An excellent post over at Jason Nahrung’s blog about putting a value on your work.
The thing is, who are those editors? What kind of benchmark are they setting? Is that anthology something I’m proud to have on my CV, or is it just a another centimetre of paper adding weight to the shelf?
It all comes down to what the writer wants. And how much they value their work.
I’m inclined to agree with Cat Sparks, who wrote earlier this year in WQ magazine that, for someone who wants to show they’re serious about their writing, one byline in one well-respected title is worth more than 20 in no-name nil-visibility publications.
Your CV — your bibliography — is an indicator of the kind of writer you are: quirky, top-shelf, developing, esoteric …
Personally, I think there is a tendency amongst writers just starting out (and I include myself in that category), to see any publication as a good thing, but I am not sure that is the case. There are a proliferation of small presses and ezines cropping up thanks to the accessibility of technology and low start up costs, and while there are many that are doing high quality work, there are some that are a little fly-by-night or churn out quantity over quality.
I look at some writers who I would consider at the same stage as me who have thirty or forty credits to their name, but in places that really have no footprint or audience and I wonder whether that actually means anything in the big picture. I want to be careful here, because I am genuinely happy to see others succeeding and I would never try and run down the achievements of others, so if that is their measure of success then more power to them. And, it could be that they have written that many stories of a high quality, and that their output is simply better than mine.
But, for me, I try and be very deliberate about where I submit my work. I have a list of markets, both Australian and foreign, that I want to crack because I think that they represent significant markers on the journey.

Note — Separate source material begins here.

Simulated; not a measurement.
{"formula": "CsHgSbCl6", "space_group": "P312", "property": "orbital make-up of the electronic states", "method": {"name": "r²SCAN+rVV10, with Löwdin's projections of the states", "program": "our DFT code", "known_error": "In our tests on 61 crystals, our DFT code and VASP agreed within 0.05 eV on a centre and 1 point on a share nine times in ten, but another choice of orbitals often changes a share by 10 to 60% of itself, and typically moves a centre by 0.1 eV, or by 0.3 for an early metal's d and 0.7 for a metal's p."}, "notes": ["Our DFT code projects the states on free atoms' orbitals, made orthogonal by Löwdin's method, and our own script averages over energy, so counts and shares are approximate.", "A shell's centre is the mean energy of the middle 80% of its filled states, over all its element's atoms, and its marks are the means around their 10% and 90% points. Its count includes its share of the bonds, so a formally empty shell has one too.", "Energies are from the valence-band top, and states are counted down to −17 eV. A shell may have gaps between its marks, so its centre is a mean and needn't be a level. Weight in a distant band can pull a mark far out, and the centre too.", "The shares of the highest filled and the lowest empty state are means over any states that are degenerate with them. Those within 0.3 eV can differ, since a flatter band nearby can outweigh that state.", "The empty d shell of Cs isn't projected on, so the other atoms' shares take in part of that weight.", "These states are calculated without spin–orbit coupling, which would split Cs 5p, Hg 5d and Sb 5p.", "The remaining notes are on the crystal's structure and ground state.", "The gap of a halide in r²SCAN+rVV10 is typically 25 to 35% too narrow, by our tests."], "caution": "Some of these results are doubtful; see the notes after them.", "values": {"filled_shells": {"Cs 5p": {"electrons_per_atom": 6.0, "centre_eV": -6.75, "lower_mark_eV": -6.8, "upper_mark_eV": -6.4}, "Hg 5d": {"electrons_per_atom": 10.0, "centre_eV": -5.65, "lower_mark_eV": -5.9, "upper_mark_eV": -3.8}, "Sb 5s": {"electrons_per_atom": 2.0, "centre_eV": -6.88, "lower_mark_eV": -11.6, "upper_mark_eV": 0.0}, "Sb 5p": {"electrons_per_atom": 1.9, "centre_eV": null, "lower_mark_eV": null, "upper_mark_eV": -3.4}, "Cl 3p": {"electrons_per_atom": 5.5, "centre_eV": -2.16, "lower_mark_eV": -4.3, "upper_mark_eV": -0.9}}, "shares_within_0.3_eV_of_the_valence_band_top_percent": {"Cl 3p": 74, "Sb 5s": 23, "Hg 5d": 1, "the rest": 2}, "shares_within_0.3_eV_of_the_conduction_band_bottom_percent": {"Cl 3p": 33, "the rest": 66}, "shares_of_the_highest_filled_state_percent": {"Cl 3p": 75, "Sb 5s": 23, "the rest": 2}, "shares_of_the_lowest_empty_state_percent": {"Cl 3p": 29, "Sb 5s": 1, "the rest": 70}}, "structure": {"cell": {"a": 6.931, "c": 7.56}, "sites": [["Cs", "1a", 0, 0, 0], ["Hg", "1d", "1/3", "2/3", 0.5], ["Sb", "1f", "2/3", "1/3", 0.5], ["Cl", "6l", 0.3765, 0.0013, 0.2951]], "relaxed_in": "r²SCAN+rVV10", "starting_structure": "a calculated one from the Alexandria database"}, "ground_state": {"method": "r²SCAN+rVV10", "program": "our DFT code", "energy_above_hull_meV_per_atom": 76, "magnetic_order": "none"}, "notes_on_the_results": {"notes": ["Part of Sb 5p lies far down, among the s bands, which pull its lower mark down to −14.6 eV, and can pull its centre too, which comes out at −5.10 eV, so neither is given as a value.", "The highest energy at which Cs 5p holds most of the states is −6.69 eV, and the next band begins 0.70 eV above that.", "The rest of the states lies in shells that aren't named, such as most elements' outer s, or in no orbital, as between the atoms. At the conduction-band bottom it is so large that the named shells are a poor description. Most metals' empty p shells aren't projected on, so their neighbours' counts and shares take in part of that weight."]}, "run_times": {"this_property": ["Our DFT code, r²SCAN+rVV10 single point with density of states (9 atoms, 4×4×4 k-mesh, 648-point k-mesh for the density of states): 20 s on 16 vCPUs (Intel Xeon)."]}}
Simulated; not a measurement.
{"formula": "Sr2MgWO6", "space_group": "Fm-3m", "property": "surface energy and band edges", "of": {"face": "(1 1 0)", "termination": "2 O, with Sr2MgWO2 at 1.35 Å beneath it as cut"}, "method": {"name": "r²SCAN on a slab, with HSE06 for the band edges that are marked so", "program": "dft", "known_error": "In our tests on ten faces, ionisation energies were on average 0.4 eV off in HSE06 and 0.8 in r²SCAN, and up to 1.1 and 1.7 too low (MgO), and seven faces' affinities 0.3 and 0.4 eV off on average, and up to 0.9 and 1.2; the surface energy is untested."}, "notes": ["The band edges are the crystal's own, and leave out the face's states in the gap.", "The cut parts a slightly buckled plane of atoms, and a face that ends in the whole plane can have very different values.", "The cut breaks 27.1 Sr–O (2.80 Å) and 9.0 Mg–O (2.04 Å) bonds per nm², for the two new faces together.", "The slab is bare and stoichiometric. A learned potential (PET-OMat) chose its cut and starting positions, from which r²SCAN relaxed it, with its middle held. A reconstruction may have been missed.", "The values leave out spin–orbit coupling.", "The remaining notes are on the crystal's structure and ground state.", "A real form can lie above another if it is made at high pressure or temperature. DFT can also misrank two forms, as r²SCAN puts rutile above anatase, and hcp Co above bcc.", "In a wide-gap oxide of Ti, V, Nb, Ta, Mo or W, the gap in r²SCAN is typically 0 to 15% below the measured edge of absorption, by our tests."], "caution": "Some of these results are doubtful; see the notes after them.", "structure": {"cell": {"a": 7.911}, "sites": [["Sr", "8c", 0.25, 0.25, 0.25], ["Mg", "4a", 0, 0, 0], ["W", "4b", 0.5, 0.5, 0.5], ["O", "24e", 0.2581, 0, 0]], "relaxed_in": "r²SCAN", "starting_structure": "a calculated one from the Materials Project", "slab": {"atoms": 60, "thickness_A": 16.8, "surface_cell": {"a": 5.59, "b": 7.91, "gamma": 90.0}}}, "values": {"surface_energy_J_per_m2": 1.26, "ionisation_energy_eV": 6.36, "electron_affinity_eV": 3.05, "ionisation_energy_hse06_eV": 7.08, "electron_affinity_hse06_eV": 2.75, "gap_at_face_eV": 2.98, "filled_surface_states_above_valence_top_eV": 0.33, "tensile_surface_stress_averaged_over_directions_N_per_m": 0.1, "outer_atoms_move_out_from_slab_middle_A": {"O": -0.09}}, "ground_state": {"method": "r²SCAN", "program": "dft", "energy_above_hull_meV_per_atom": 6, "magnetic_order": "none"}, "notes_on_the_results": {"notes": ["Relaxed in a learned potential, the crystal itself gains a little by distorting, which may have lowered this surface energy by up to 0.06 J/m².", "The remaining notes are on the crystal's structure and ground state.", "The crystal lies 6 meV per atom above another structure of this formula, one from the Materials Project in space group I4/m."]}, "run_times": {"this_property": ["The learned potential PET-OMat, first guess at the structure, which DFT may not use (10 atoms): 11 s on 4 vCPUs (AMD EPYC).", "The learned potential PET-OMat, screening and relaxations of candidate slabs, 3 runs (at most 128 atoms): from 59 s (1 face) to 9.1 min (8 faces) on 16 vCPUs (AMD EPYC), summing to 13 min.", "r²SCAN relaxation in a fixed cell, 8 runs (cell with vacuum): from 12 s (30 atoms, 9 k-points, 6 steps) to 56 s (100 atoms, 6 k-points, 9 steps) on 16 vCPUs (AMD EPYC), summing to 3.2 min.", "r²SCAN single point, 11 runs: from 7 s (10 atoms, 112 k-points) to 55 s (50 atoms, 16 k-points, cell with vacuum) on 4 vCPUs (AMD EPYC), summing to 5.1 min.", "r²SCAN single point, 5 runs (cell with vacuum): from 13 s (60 atoms, 6 k-points) to 43 s (100 atoms, 12 k-points) on 16 vCPUs (AMD EPYC), summing to 2.2 min.", "r²SCAN single point with band energies, 4 runs (cell with vacuum): from 37 s (50 atoms, 16 k-points, bands at 17 k-points) to 1.8 min (100 atoms, 12 k-points, bands at 18 k-points) on 16 vCPUs (AMD EPYC), summing to 3.9 min.", "r²SCAN single point with band energies (10 atoms, 4×4×4 k-mesh, bands at 1 k-point): 5 s on 4 vCPUs (AMD EPYC).", "HSE06 single point (10 atoms, 4×4×4 k-mesh): 7 s on 16 vCPUs (AMD EPYC).", "HSE06 single point, 4 runs (cell with vacuum): from 24 s (30 atoms, 9 k-points) to 85 s (60 atoms, 6 k-points) on 16 vCPUs (AMD EPYC), summing to 3.0 min.", "Together these used 7.1 vCPU-hours.", "These runs were for 4 cuts of its faces together."]}}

I generally try not to submit to “4thelove” markets because I believe that a worker is worth his wages and that the work I put into a story deserves a reward, even if it is a contributor’s copy.
The times when i have submitted to “4theLove” or “token” markets have been when I believe that there is something about it that will develop my craft. For example, the “epocalypse at the end” anthology was not a high paying market, but the concept was so intriguing and the idea of collaborating so attractive, that I considered it well worth my time.

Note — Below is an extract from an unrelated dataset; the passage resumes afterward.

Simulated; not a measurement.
{"formula": "IrSnP", "space_group": "P2_1/c", "property": "relaxed structure and formation energy", "method": {"name": "r²SCAN", "program": "our DFT code", "known_error": "On compounds other than oxides and halides in our tests, it missed measured formation enthalpies by 0.06 eV per atom and volumes by 1.6% on average. Its competing phases and elements may have used any of our builds. Put on one zero, their energies agreed within 0.13 meV per atom in nine of ten, but about one magnetic run in fifty ended in another state."}, "notes": ["A learned potential took the relaxation's first steps, and DFT finished it. No distortion of lower symmetry was looked for, except any that an order of spins or orbitals brings, so the crystal may be unstable against one.", "The values with spin–orbit coupling rest on a further run, with no atom moved. All the others leave it out. In our tests on six compounds, our DFT code and VASP differed by 0.01 eV per atom on average in the coupling's effect on the formation energy.", "The hull is built from a list of measured and predicted phases of these elements, in the same method. Most of those were relaxed by a learned potential and then loosely by DFT, which in a few left the potential's cell as it was.", "In our tests the cohesive energies of 22 transition metals missed by 0.4 eV per atom on average, and a compound carries its elements' errors in proportion.", "The states at the Fermi level are averaged over about 0.1 eV.", "The formation energy is relative to fcc Ir, grey Sn and black P (measured enthalpies usually start from red P or else from white P, which lies higher).", "Our list of phases has no other structure of this formula, so none was compared.", "r²SCAN puts grey tin, the reference for Sn, about 0.1 eV per atom too far below white tin, the metal (against the real difference in Mehl et al., arXiv:2010.07168). So a metal's formation energy can be about 0.1 eV too high for each Sn atom, as our fit to measured intermetallics also finds, with a wide scatter. That changes its energy above the hull only where elemental Sn is a competing phase."], "structure": {"cell": {"a": 6.252, "b": 6.162, "c": 6.329, "beta": 110.45}, "sites": [["Ir", "4e", 0.1956, 0.0274, 0.194], ["Sn", "4e", 0.3509, 0.6254, 0.1278], ["P", "4e", 0.1472, 0.1371, 0.8318]], "relaxed_in": "r²SCAN", "before_relaxation": {"source": "a calculated one from the Alexandria database", "space_group": "P2_1/c", "cell": {"a": 6.29, "b": 6.212, "c": 6.373, "beta": 110.56}, "sites": [["Ir", "4e", 0.1949, 0.0281, 0.1941], ["Sn", "4e", 0.3506, 0.6265, 0.1281], ["P", "4e", 0.1482, 0.1369, 0.8321]]}}, "values": {"formation_energy_eV_per_atom": -0.48, "energy_above_hull_meV_per_atom": 83, "cohesive_energy_eV_per_atom": 5.07, "band_gap_eV": 0.0, "states_at_fermi_level_per_eV_per_atom": 0.29, "unenhanced_sommerfeld_coefficient_mJ_per_K2_per_mol_of_atoms": 0.69, "density_g_per_cm3": 9.94, "volume_Å3_per_atom": 19.04, "magnetic_order": "none", "formation_energy_with_spin_orbit_eV_per_atom": -0.469, "band_gap_with_spin_orbit_eV": 0.0, "states_at_fermi_level_with_spin_orbit_per_eV_per_atom": 0.31, "dimensions_of_bonding": 3, "is_polar": false, "nearest_neighbours_Å": {"Ir–P": 2.3, "Sn–P": 2.66}, "neighbours": {"Ir": "3 P (1 at 2.30, 1 at 2.31 and 1 at 2.32 Å), 3 Sn (1 at 2.73, 1 at 2.74 and 1 at 2.75 Å) and 1 Ir at 2.82 Å", "Sn": "1 P at 2.66 Å, 3 Ir (1 at 2.73, 1 at 2.74 and 1 at 2.75 Å) and 1 Sn at 3.25 Å", "P": "3 Ir (1 at 2.30, 1 at 2.31 and 1 at 2.32 Å) and 1 Sn at 2.66 Å"}, "lowest_mixture_of_other_formulas": [{"formula": "IrP2", "space_group": "P2_1/c", "share_of_atoms": 0.5, "formation_energy_eV_per_atom": -0.829, "structure_is_from": "the Materials Project"}, {"formula": "IrSn2", "space_group": "Fm-3m", "share_of_atoms": 0.5, "formation_energy_eV_per_atom": -0.298, "structure_is_from": "the Materials Project"}], "energy_above_that_mixture_meV_per_atom": 83}, "notes_on_the_results": {"notes": ["Through its 3 P, Ir shares an edge with 1 Ir, and corners with 4 Ir (Ir–P–Ir 127 to 131°). That count leaves out Sn.", "No lower state came from starting with parallel spins.", "Its electrons could fill whole bands, but these overlap the next by at least 1.03 eV."]}, "run_times": {"relaxation_and_ground_state": ["The learned potential PET-MAD, first guess at the structure, which DFT may not use (12 atoms): 11 s on 4 vCPUs (Intel Xeon).", "Our DFT code, r²SCAN single point, 2 runs (12 atoms): 8 s (150 k-points, light settings) and 20 s (40 k-points, spin-polarised) on 4 vCPUs (AMD EPYC).", "Our DFT code, r²SCAN single point, 3 runs (12 atoms): from 7 s (150 k-points, spin-polarised, light settings) to 13 s (392 k-points) on 16 vCPUs (AMD EPYC), summing to 29 s.", "Our DFT code, r²SCAN relaxation, 2 runs (12 atoms): 15 s (150 k-points, 6 steps) and 23 s (392 k-points, 5 steps) on 16 vCPUs.", "Our DFT code, r²SCAN single point with band energies (12 atoms, 192 k-points, bands at 311 k-points): 13 s on 16 vCPUs (AMD EPYC).", "Our DFT code, r²SCAN single point with density of states (12 atoms, 80 k-points, 640-point k-mesh for the density of states): 8 s on 16 vCPUs (AMD EPYC).", "Our DFT code, r²SCAN+SOC single point with density of states (12 atoms, 80 k-points, 640-point k-mesh for the density of states): 40 s on 16 vCPUs (AMD EPYC).", "Together these used 37 vCPU-minutes."]}}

Of course, being more discerning about where you submit means more rejections, but that is fine. When you know that you were up against 200+ other submissions (or 1900 in one case!) it means that an acceptance carries a lot of weight when you sit back and evaluate how you are going.
At the end of the day, I am not writing to make money. But, I want every credit on my writing CV to be a another sign of progression in my writing career, and be something that I am genuinely proud of.